I know it sounds crazy but its always been so good, and we respect one another etc. She says she desperately wants us to be together and it all to be fine but she doesn't think its fair to me that I love her more and that she is fighting with it all the time.

I don't know what to do.

talaniman
Dec 28, 2010, 08:10 AM
You be a great father from afar, while she finds herself, and don't act like a couple, focus on your child, and build a life without her. Eventually she will find herself without your influence, for better or worse.

Sorry guy but you can't fix this, she has to make up her mind, and you have to let her, and adjust to the changes because, the relationship is no longer a priority, the child is.

The only thing to iron out is your time with your child, and working together for the benefit of the child, both financial, and emotional. That's it!! The rest will work itself out, eventually.

bobthebuilder1
Dec 28, 2010, 08:29 AM
What if she decides she wants to stay together?

talaniman
Dec 28, 2010, 09:10 AM
She will let you know, and what if she doesn't want to stay together??

Plan for the worst, hope for the best, and do your own thing, REGARDLESS what she does.

Jake2008
Dec 28, 2010, 11:30 PM
She should know without a doubt, whether she's in, or out.

If she wanted to work on her relationship, she would be suggesting marriage counselling. If she has issues affecting her life with you, that don't include you (ie her father), she could also take steps to resolve those issues. She seems to be throwing the baby out with the bathwater so to speak.

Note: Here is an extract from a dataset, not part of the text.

Computed values

compound; space group; method; result
C15 V2Ta; -; PBE; "m_spin(Ta) 0.00 Bohr magnetons; m_spin(V) 0.00 Bohr magnetons"
monoclinic TaCl3; C2/m, No. 12; SCAN; m_spin(Ta) 0.00 Bohr magnetons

Why is it all or nothing, and why doesn't she have some idea what is wrong. On the other hand, if what is keeping her there is security and familiarity and comfort, then perhaps she's just one of those women who have to learn that the 'something missing' is going to be a rude awakening the moment she's on her own.

bobthebuilder1
Dec 29, 2010, 12:23 AM
Seems it's going to happen. She says lastnight she is willing to go through with the split. Seems determined, no tears from her, more than can be said on my part. Im dealing w/ a lot, doesn't love me and I'm going to miss my daughter.